A chicken bus is an old American yellow school bus that has been repainted (and probably retrofitted). It provides a very affordable way to travel between cities in Guatemala. Other cities in Latin America have a similar system.
To go from Xela to Chimaltenango, for example, cost 30 Quetzals or $3.80 and took about 3 hours. From there, I took another chicken bus to San Andres Itzapa. That ride took 20 minutes and cost 3 Quetzals/$0.38.
When I got on the bus in Xela, it was already crowded and there was only one open seat in the very back of the bus. Luckily my big backpack fit in the storage rack ahead, though the straps dangled down. The people below my bag didn’t seem bothered by them though, and it was common to see straps dangling down in front of peoples’ faces.
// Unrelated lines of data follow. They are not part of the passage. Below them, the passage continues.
First-principles data

When tetragonal I2Li in #136 is calculated with r²SCAN+rVV10, the volume is 32.7 Å³/atom.
When monoclinic GaRbSe2 in #5 is calculated with r2SCAN, the volume is 30.4 Å³/atom.
When tetragonal GeLaTi in #129 is calculated with r2SCAN, the volume is 23.9 Å³/atom.
We ran r2SCAN on rhombohedral NaNb3O12Sr4 in #148 and found that its volume is 13.4 Å³/atom.
We ran r²SCAN+D4 on orthorhombic tungsten(V) oxytrichloride (WOCl3) in #44 and found that its volume is 22.8 Å³/atom.
We ran r2SCAN on orthorhombic niobium dioxide fluoride (NbO2F) in #28 and found that its volume is 15.1 Å³/atom.
When triclinic Al3As5GaIn in #1 is calculated with r²SCAN+rVV10, the volume is 23.6 Å³/atom.
We ran r2SCAN on LiAlTe2 in I-42d and found that its volume is 30.2 Å³/atom.
We ran r2SCAN on orthorhombic CaH5NiY in #40 and found that its volume is 10.2 Å³/atom.
We ran r2SCAN on rhombohedral CsHgNi3S2 in #166 and found that its volume is 23.9 Å³/atom.
When tetragonal BrF2IRa2 in #129 is calculated with r2SCAN, the volume is 29.6 Å³/atom.
We ran r2SCAN on monoclinic F2O3ScTa in #7 and found that its volume is 13.0 Å³/atom.
We ran HSE06 on Hg2GeO4 in Fddd and found that its volume is 15.8 Å³/atom. In experiments on it, the volume is 14.35 Å³/atom (diffraction).
When orthorhombic Cu2HfTe4Tl2 in #21 is calculated with r²SCAN+rVV10, the volume is 29.0 Å³/atom.
When triclinic NScSe5Ta2 in #2 is calculated with r²SCAN+rVV10, the volume is 22.6 Å³/atom.
When trigonal AsBCaO5 in #144 is calculated with r2SCAN, the volume is 11.5 Å³/atom.
We ran r2SCAN on K2SrSb2O7 in C2/c and found that its volume is 17.0 Å³/atom.
When rhombohedral Bi2Cs4Na in #166 is calculated with r²SCAN+rVV10, the volume is 49.6 Å³/atom.
We ran PBEsol on cubic MgSrTl2 in #225 and found that its volume is 27.4 Å³/atom.
We ran r2SCAN on hexagonal ClCu2Sr2 in #187 and found that its volume is 26.0 Å³/atom.
When trigonal NaNb3S6 in #162 is calculated with r2SCAN, the volume is 20.8 Å³/atom.
We ran r2SCAN on Rb2AgI3 in P-62m and found that its volume is 48.8 Å³/atom. When Rb2AgI3 (Pnma) is measured, the volume is 41.90 Å³/atom (diffraction).
When tetragonal ErMg2Yb in #123 is calculated with r2SCAN, the volume is 27.4 Å³/atom.
When orthorhombic I2SSc2Se in #25 is calculated with vdW-DF-cx, the volume is 29.4 Å³/atom.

The back seat didn’t offer as much leg room as the rest of the seats in the bus. So while most seats sat three adults, amazingly, it was, in my opinion, impossible to do the same on our seat. So though I had to keep one leg in the aisle, at least I wasn’t as crammed in like people in other seats.
The bus stops at many places along the way to pick up new passengers and drop them off. But when I say stop, I use that word loosely. If it’s only one person getting off or on, then the bus usually just slows down and allows you to jump off or jump on.
You would think that these guys were participating in a race with how fast they do everything. When you get on the bus, for example, it starts right away. So you have to try and squeeze through the aisles, again, with three adults in each seat meant to hold two or three children, with luggage and a moving bus.
These buses don’t just move though. They fly. Guatemala is extremely mountainous. Xela is 2333m/7700ft above sea level. The whole ride is full of curves and going up and down the mountains. I truly got a work out by holding on to the seat in front of me for dear life. Seriously. We were going fast and taking the turns at high speed.
These buses are old. I don’t know how old, but the ones I took had no emergency escape hatch on the ceiling. Those were standard practice back when I was a kid. Yet, there were no rattling nuts or bolts. It felt as solid as a tank.
At times, people get on and sell food and drinks. Some food is packaged; other food is loose like tacos. It can make for quite a scene when someone is hawking their goods. It can also be interesting when the bus starts moving again and the vendor wants to get off the bus!
In the end, another interesting experience for sure. I’ll be using these chicken buses a lot from now on. I wish it were easier in dealing with my big bag, but we’ll see how it goes. And I have a newfound respect for Blue Bird Corporation (and Guatemalan mechanics)!